Dwight worked as an engineer for several years in the aircraft and fossil fuel industries before becoming an assistant pastor at New Monmouth Baptist Church, New Jersey. He was ordained to Christian ministry in 1984 and commissioned for missionary service in 1989.

With Serving in Mission (SIM), Dwight was a member of the faculty of the two oldest ECWA seminaries in Nigeria, for 26 years -- first at ECWA Theological Seminary, Igbaja, and later at ECWA Theological Seminary, Jos (JETS). He taught a variety of subjects and served in several administrative roles.

Dwight and his wife Miriam, a Registered Nurse, have three married children and two grandchildren. They now reside in the USA to care for their aging parents.

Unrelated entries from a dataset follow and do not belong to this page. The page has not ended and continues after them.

Simulation summary

## BH3 adsorbed on bare α-Al2O3(0001), coverage 0.73 per nm², intact
r2SCAN+rVV10 results
net Bader charge on the adsorbate: -0.03 e
vacuum level shift on adsorption: 0.20 eV

## SiH3 on Ru(0001)-(1×1)-H with H in fcc hollow sites, molecularly adsorbed at 0.99 per nm²
r2SCAN+rVV10 results
remark: a bond of the surface opens
net Bader charge on the adsorbate: 0.54 e
work function change on adsorption: -0.27 eV
magnitude of the adsorbate's Hirshfeld spin moment: 0.00 μB

## HF adsorbed on GaN(0001), with three F for every four top Ga atoms, coverage 0.95 per nm², intact
r2SCAN+rVV10 results
remark: partly dissociated, with a bond stretched by over 18%; the slab has an unscreened polarization field; a bond of the surface opens
net Bader charge on the adsorbate: 0.01 e
vacuum level shift on adsorption: 0.00 eV

## Ir(211) with adsorbed CH2CC
rev-vdW-DF2 results
net Bader charge on the adsorbate: -0.53 e
work function change on adsorption (one adsorbate per 1.09 nm²): -0.31 eV
highest harmonic wavenumber of the adsorbate: 3098 cm-1

## adsorbed SiCH2CHCH2 on Co/Si-terminated CoSi2(110)
rev-vdW-DF2 results
net Bader charge on the adsorbate: 0.13 e
work function change on adsorption (one adsorbate per 1.21 nm²): -0.66 eV
highest harmonic wavenumber of the adsorbate: 3110 cm-1

## SiI4 adsorption complex on OH-covered amorphous HfO2, with 6.7 OH groups/nm², molecularly adsorbed at 0.84 per nm²
r2SCAN+rVV10 results
remark: one small patch, and a learned potential made the glass; at best metastable, as a reacted form is lower in r2SCAN+rVV10
net Bader charge on the adsorbate: 0.19 e
vacuum level shift on adsorption: 1.55 eV

## SiHCl2 adsorbed on CsCl-type RuSi(110) with Ru/Si termination
rev-vdW-DF2 results
net Bader charge on the adsorbate: -0.02 e
work function change on adsorption (one adsorbate per 0.97 nm²): 0.33 eV
highest harmonic wavenumber of the adsorbate: 1648 cm-1

## adsorbed MoO2Br2 on Mo(110) with preadsorbed C2H5 at 3.6 per nm², slab cell with a surface area of 1.12 nm²
rev-vdW-DF2 results
remark: the layer rearranges into a higher form than its reference, and a lower one may exist
net Bader charge on the adsorbate: -2.15 e
work function change on adsorption: 0.74 eV
highest harmonic wavenumber of the adsorbate: 552 cm-1

## trimethylchlorosilane adsorbed on clean RuAl(110), molecularly adsorbed at 1.00 per nm²
r2SCAN+rVV10 results
remark: at best metastable, as a reacted form is lower in r2SCAN+rVV10
net Bader charge on the adsorbate: -0.01 e
work function change on adsorption: -1.15 eV

## SiI4 on Si(111) terminated by one H atom per surface Si atom, molecularly adsorbed at 0.87 per nm²
r2SCAN+rVV10 results
net Bader charge on the adsorbate: 0.02 e
vacuum level shift on adsorption: -0.04 eV

## TiBr4 adsorption complex on OH-covered amorphous SiO2, with 4.1 OH groups/nm², molecularly adsorbed at 0.69 per nm²
r2SCAN+rVV10 results
remark: one small patch, and a learned potential made the glass; the surface is metastable, as it has a lower form
net Bader charge on the adsorbate: 0.06 e
vacuum level shift on adsorption: -0.05 eV

## hexafluorobutadiene adsorbed on a free sheet of graphene, molecularly adsorbed at 0.77 per nm²
r2SCAN+rVV10 results
net Bader charge on the adsorbate: -0.03 e
work function change on adsorption: 0.01 eV

## Ta(cyclo[CCHCHCHCH])(CO)4 adsorbed on Al-terminated Al3Ta(110)
rev-vdW-DF2 results
net Bader charge on the adsorbate: -3.73 e
work function change on adsorption (one adsorbate per 1.86 nm²): 0.57 eV
highest harmonic wavenumber of the adsorbate: 3121 cm-1

## Ru(EtCp)2 adsorbed on β-Si3N4(0001) with 6.0 F and 6.0 NH per nm², molecularly adsorbed at 0.67 per nm²
r2SCAN+rVV10 results
net Bader charge on the adsorbate: 0.04 e
vacuum level shift on adsorption: -0.07 eV

## cyclic CH(Si)CHCHCHCH adsorbed on Si-terminated Mo3Si(110)
rev-vdW-DF2 results
net Bader charge on the adsorbate: -0.07 e
work function change on adsorption (one adsorbate per 1.35 nm²): -0.33 eV
highest harmonic wavenumber of the adsorbate: 3142 cm-1

## adsorbed CH3N on ε-TaN(10-11) (N termination)
rev-vdW-DF2 results
net Bader charge on the adsorbate: -0.97 e
work function change on adsorption (one adsorbate per 1.12 nm²): -0.17 eV
highest harmonic wavenumber of the adsorbate: 2964 cm-1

Dwight’s passion for theological education in Africa still blazes in his service with ACTEA.

With the change in focus to ACTEA, THETA supported the Nairobi-based ACTEA office and employees, airfare for Africa trips by USA-based ACTEA associates, and other African ministries (such as teaching) of the Stuebings.  Applying their academic education and skills, and their love for and experience in Africa, in the summers of 2013 and 2014 Rich and Kathy taught short courses at the Evangelical Theological College in Addis Ababa, Ethiopia.


THETA’s season has ended.

At Easter 2017, reflecting on the Stuebings’ African career, Kathy wrote:

“As I sorted through old photos recently, I was overwhelmed with gratitude and joy as I came upon picture after picture of students we had mentored who are now involved in effective service for our Lord all over Africa.  I felt humbled that the Lord had given Rich and me the privilege of being a part of what he was doing in their lives as he prepared them for the ministries they now have.  Many are in church leadership, and their churches are serving the poor among them, including orphans and HIV/AIDS sufferers as part of sharing the good news of abundant life in Christ.  Some are teaching in schools and colleges while mentoring young people who are making major life choices.  Some are leading organizations that train poor people for productive jobs so they can rise above their poverty and serve their communities.

“Realizing that we were involved with these wonderful people at significant points in their lives gives us a deep sense of fulfillment now that we are retired from active ministry in Africa.  We thank the Lord for calling us to the life he gave us and for sustaining us through our 40+ years of service to him in Zambia.  As I thought about the richness of the life God called us to as a family, I realized that to keep this fulfillment and joy to ourselves would be dishonest.  We could not have done what we did or seen the fruit we have seen without you, our faithful friends and supporters, standing with us through all those years.  Your prayers moved mountains and brought us through some very difficult and trying times, and the abundant fruit we now rejoice in is just as much yours as ours.  A continuing reminder of that fruit is the message ‘We are the fruit of your labour’ on the plaque given to us upon our retirement by the TCCA alumni.  So let us rejoice together in the power of our risen Lord in all of our lives.”